SUB_DOMAIN1 and SUB_DOMAIN2 (optional, default to NULL) search strings that allow you to exclude parts of your site from the log. Use with caution - for example, "sites/" would not merely exclude everything in http://www.mysite.co.uk/sites/ but also: http://www.mysite.co.uk/other_stuff/sites/. Just make sure they're unique.

PATH (optional, defaults to NULL). The function of this parameter is simply to provide output compatible with our CFX_LOGSITE tag, which itself was designed to work with Cold Fusion user logs. Basically, it helps to convert the server page template name to a local path, hence "stuff/index.cfm" could become "d:\mysite\htdocs\stuff\index.cfm".

OTHER ALBEDO SOFTWARE
If you liked this, check out our other software:

CFX_LOGSITE, which this tag was designed to work with, is a comprehensive site logging program. It is commercial, but inexpensive, with some quite unique features. Take a look at its output, or download a demo from http://www.albedo.co.uk/goodies/logsite/cflsite.cfm

You may also like our CFX_FONT tag, downloadable from http://www.albedo.co.uk/goodies/cfgfx.cfm. It allows you to create masses of anti-aliased text graphics and has oodles of options.

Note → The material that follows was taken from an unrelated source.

According to PET-MAD-S 1.6+D3(BJ) (machine-learned potential), RbMg4Sb3 [P4/mmm] (at 4 GPa) (remark: without LO-TO splitting) has a highest phonon wavenumber at q = 0 (without LO–TO splitting) of 303 1/cm. According to DFT (PBEsol), Cl6 Cs1 In1 Tl2 [R3, rhombohedral] (cell parameters taken from CsK2InCl6) (remark: without LO-TO splitting) has a highest phonon wavenumber at q = 0 (without LO–TO splitting) of 260 1/cm. According to DFT (PBEsol), Pd1 Sb2 [Pnnm, orthorhombic] (under uniaxial strain of -1.2% in the [010] direction) (remark: without LO-TO splitting) has a highest phonon wavenumber at q = 0 (without LO–TO splitting) of 212 1/cm. At the DFT (PBEsol) level, As2 Mg3 Na1 P1 Zn1 [Pmm2, orthorhombic] (remark: without LO-TO splitting) shows a highest phonon wavenumber at q = 0 (without LO–TO splitting) of 330 1/cm. At the r2SCAN meta-GGA level, Br6 In1 K2 Tl3 [C2, monoclinic] (+1.5% (001) biaxial strain) (remark: without LO-TO splitting) shows a highest phonon wavenumber at q = 0 (without LO–TO splitting) of 124 1/cm. According to HSE06 hybrid DFT, Hg3 S4 Se2 Zn3 [Cm, monoclinic] (remark: without LO-TO splitting) has a highest phonon wavenumber at q = 0 (without LO–TO splitting) of 315 1/cm. According to r2SCAN meta-GGA, ferruccite (NaBF4) [Cmcm] (at 4.5 GPa) (remark: without LO-TO splitting) has a highest phonon wavenumber at q = 0 (without LO–TO splitting) of 1131 1/cm. According to DFT (PBEsol), Hf1 N2 O1 Ti1 [I4mm, tetragonal] (-0.8% (110) biaxial strain) (remark: without LO-TO splitting) has a highest phonon wavenumber at q = 0 (without LO–TO splitting) of 833 1/cm. According to PET-OMat-S (machine-learned potential), ordered HgS0.25Se0.25Te0.5 [Amm2, orthorhombic] (remark: without LO-TO splitting) has a highest phonon wavenumber at q = 0 (without LO–TO splitting) of 201 1/cm. According to PET-OMAD-S (machine-learned potential), Pb6 S1 Se5 [C2/m, monoclinic] (remark: without LO-TO splitting) has a highest phonon wavenumber at q = 0 (without LO–TO splitting) of 160 1/cm. According to DFT (PBEsol), Cr1 Si2 [Fddd, orthorhombic] (+3% (001) biaxial strain) (remark: without LO-TO splitting) has a highest phonon wavenumber at q = 0 (without LO–TO splitting) of 506 1/cm. Experimentally, Cr1 Si2 (P6222) has a highest zone-centre phonon of 456 cm⁻¹ (the highest Raman-active mode, at 295 K, by Raman spectroscopy, on a single crystal). According to r2SCAN meta-GGA, ordered Hf0.5Zr0.5TaGe [I4mm, tetragonal] ([110] axis strained by +1%, remaining dimensions unchanged) (remark: without LO-TO splitting) has a highest phonon wavenumber at q = 0 (without LO–TO splitting) of 240 1/cm. At the rVV10 level, ordered Sb2Se2Te0.5S0.5 [P2/m, monoclinic] (-0.5% (001) biaxial strain) (remark: without LO-TO splitting) shows a highest phonon wavenumber at q = 0 (without LO–TO splitting) of 192 1/cm. According to r²SCAN+D3(BJ), BrCl [Cmcm] (remark: doubtful: it relaxed to a cell whose proportions differ from the given one's by over 8%; without LO-TO splitting) has a highest phonon wavenumber at q = 0 (without LO–TO splitting) of 279 1/cm. According to r2SCAN meta-GGA, Ti2ZnGe3 [Amm2] (+2% biaxial strain in the (100) plane) (remark: without LO-TO splitting) has a highest phonon wavenumber at q = 0 (without LO–TO splitting) of 301 1/cm. According to r2SCAN meta-GGA, RuCo2Ni2 [R-3m] (+1.6% biaxial strain in the (0001) plane, other dimensions held) (remark: without LO-TO splitting) has a highest phonon wavenumber at q = 0 (without LO–TO splitting) of 274 1/cm.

Oh, and of course, don't forget to pick up our other log conversion programs. CFX_COMBCONV converts the NCSA/CERN Combined format, and there are stand-alone DOS versions (.exe) of both programs at http://www.albedo.co.uk/goodies/logsite/doslsite.cfm

Fin Fahey
Fiona Daly

LEGAL DISCLAIMER
Neither Albedo Systems Ltd. nor anyone else who has been involved in the creation, production or delivery of this product shall be liable for any direct, indirect, consequential or incidental damages (including damages for loss of business profits, business interruption, loss of business information, and the like) arising out of the use or inability to use this product even if Albedo Systems Ltd. has been advised of the possibility of such damages.